I mean, to be a Dragon Age fan, you have to be able to accept change. Change is at the core of the experience. Whether that's a good thing or bad thing is a different question. But if you're a long-term fan of the series, you've succeeded in the task of accepting change.
The criticisms of Veilgaurd are, in my opinion, a little unique to the franchise. For all Inquisition tweaked certain lore and it irritated a lot of people- it did so with self-awareness and intention. I am thinking about how it did the Dalish dirty in many respects. For all I do not agree with that writing direction, the game itself atleast acknowledges it is 1. New information. 2. Dependent on the clan. 3. Gives you the room to roleplay your character according to previously established lore. This is just one example, of course.
Veilgaurd is unique in the fact it ignores much of the series pre-established lore and in no way owns up to it.
I have seen a lot of hateful comments about how Origins hasn't been the framework of the series since 2009. And yeah, sure to a degree that is true. The gameplay certainly got tossed out. But in many ways, Dragon Age 2 is a direct continuation of that world and setting. DA2 and Origins and the lore they established are solid and share a vision. Play as a Mahariel and engage with Merril's clan. It's the same world. The same npc's. Inquisition does not deviate that far from that vision when you look past the companions all playing devil's advocate.

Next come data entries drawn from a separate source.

Ti -2.784 6.773 13.349
Ti 3.94 2.814 13.506
Ti 2.346 4.963 13.506
Ti 5.004 5.27 13.506
Ti 0.183 2.941 13.698
Ti -5.062 4.899 13.698
Ti -0.744 8.462 13.698
Ti 1.878 1.007 14.305
Ti 7.6 4.387 14.305
Ti 1.812 7.653 14.305
Si -1.721 3.299 15.64
Si 1.962 3.299 15.58
Si 5.573 3.314 15.58
Si -3.801 6.369 15.64
Si 3.755 6.434 15.58
Si -0.102 6.635 15.64
Si 0.005 0.009 15.672
Co 3.778 2.088 16.165
Co -1.875 5.434 16.181
Co 1.797 5.467 16.165
Co 5.714 5.493 16.165
Co 0.105 2.149 16.272
Co -5.709 5.362 16.272
Co -0.02 8.791 16.272
Si 3.763 4.349 17.016
Si 1.924 1.046 17.115
Si -3.763 4.343 17.086
Si 0.015 4.344 17.086
Si 7.544 4.408 17.115
Si -1.876 7.615 17.086
Si 1.822 7.593 17.115
Cu -4.864 5.851 5.216
Ti 1.536 2.114 6.348
Ti 0.536 4.851 6.322
Ti 6.253 3.834 6.413
Ti 3.377 4.22 6.391
Ti 4.293 1.612 6.48
Ti -1.417 2.805 6.481
Ti -2.414 5.533 6.471
Ti 5.158 6.598 6.515
Ti 2.54 7.197 6.503
Ti -0.244 7.59 6.48
Ti 9.045 3.415 6.88
Ti -5.235 6.206 7.463
Ti 2.119 5.34 8.527
Ti 5.959 2.181 8.588
Ti 0.231 3.178 8.578
Ti 4.858 4.76 8.588
Ti -0.613 5.901 8.604
Ti -2.613 3.889 8.716
Ti 2.977 2.547 8.796
Ti 1.277 8.092 8.84
Ti 7.567 4.453 8.887
Ti -3.279 6.586 9.043
Ti 3.967 7.397 9.042
Ti 0.744 0.644 9.623
Ti 0.955 4.675 10.997
Ti 4.868 1.881 11.082
Ti 3.701 4.358 11.052
Ti -1.87 5.382 11.127
Ti 5.484 6.5 11.094
Ti -1.024 2.729 11.247
Ti -4.827 5.937 11.209
Ti -0.022 7.526 11.26
Ti 6.663 3.899 11.521
Ti 2.665 7.035 11.528
Ti 2.028 2.114 11.553
Ti 0.015 0.027 12.318
Si 3.769 2.167 18.546
Si -1.874 5.435 18.546
Si 1.872 5.435 18.546
Si 5.652 5.445 18.545
Si 0.029 2.182 18.591
Si -5.644 5.413 18.591
Si -0.008 8.709 18.591
Co -3.748 4.348 19.346
Co 3.766 4.348 19.279
Co 0.002 4.356 19.349
Co 1.905 1.085 19.363
Co 7.518 4.371 19.364
Co -1.877 7.601 19.351
Co 1.866 7.588 19.364
Si 0.005 0.007 20.122
Si -1.873 3.277 20.125
Si 1.892 3.267 20.105
Si 5.637 3.268 20.114
Si -3.742 6.51 20.126
Si -0.008 6.513 20.134
Si 3.764 6.51 20.108
Si 3.765 4.351 21.617
Si 1.889 1.093 21.66
Si -3.752 4.347 21.651
Si 0.008 4.352 21.655
Si 7.529 4.354 21.665
Si -1.879 7.61 21.66
Si 1.879 7.6 21.665
Co 0.011 0.004 22.422
Co -1.87 3.268 22.422
Co 1.891 3.267 22.4
Co 5.641 3.276 22.416
Co -3.756 6.514 22.423
Co -0.005 6.521 22.434
Co 3.764 6.512 22.405
Si 0.011 2.178 23.174
Si 3.766 2.18 23.17
Si -5.634 5.425 23.187
Si -1.878 5.434 23.193
Si 1.882 5.432 23.172
Si 5.644 5.437 23.183
Si 0.001 8.693 23.178
Si -1.87 3.255 24.709
Si 1.886 3.264 24.708
Si 5.642 3.279 24.724
Si -7.497 6.51 24.726
Si -3.747 6.524 24.71
Si -0.012 6.51 24.734
Si 3.754 6.518 24.698
Co 0.006 2.178 25.475
Co 3.764 2.177 25.473
Co -5.607 5.423 25.502
Co -1.894 5.412 25.507
Co 1.885 5.434 25.474
Co 5.636 5.457 25.497
Co 0.004 8.689 25.474
Si 1.88 1.099 26.249
Si 3.76 4.338 26.247
Si 7.519 4.339 26.248
Si -1.865 7.602 26.249
Si 1.88 7.609 26.25
Si -3.754 4.343 26.269
Si 0.015 4.346 26.251
Si 0.017 2.168 27.769
Si 3.766 2.189 27.768
Si -5.591 5.425 27.782
Si -1.903 5.398 27.787
Si 1.872 5.428 27.768
Si 5.63 5.477 27.782
Si 0.007 8.687 27.776
Co 1.884 1.062 28.545
Co -0.018 4.362 28.546
Co 3.791 4.36 28.541
Co 7.459 4.366 28.542
Co -1.859 7.537 28.543
Co 1.935 7.647 28.545
Si -0.055 0.054 29.182
Si -1.766 3.196 29.2
Si 5.635 3.188 29.177
Si 1.885 3.262 29.185
Si 0.076 6.547 29.18
Si 3.652 6.453 29.203
Si -3.75 6.644 29.203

I really don't think everyone disappointed with this game or finding it lacking are "blinded by nostalgia." Most Dragon Age fans will be the first ones to tell you the franchise is a mess. But acting like the games that established it as beloved to it's fans are no longer relevant is so nasty to me. You as a newer fan would not be able to play Veilgaurd if the older fans had not made the previous titles financial successes. If they had not kept the love for the series alive, this new game would never have made it out of development.
The game is good. It's enjoyable to play. It's not without its charms. It should be given room to shine for what it is. It's a miracle we have it given the development journey it went on.
But it's also a massive smack in the face to many people who loved all three previous titles. And that's a bad thing. And I hope future titles remember the lore and tone of the series better.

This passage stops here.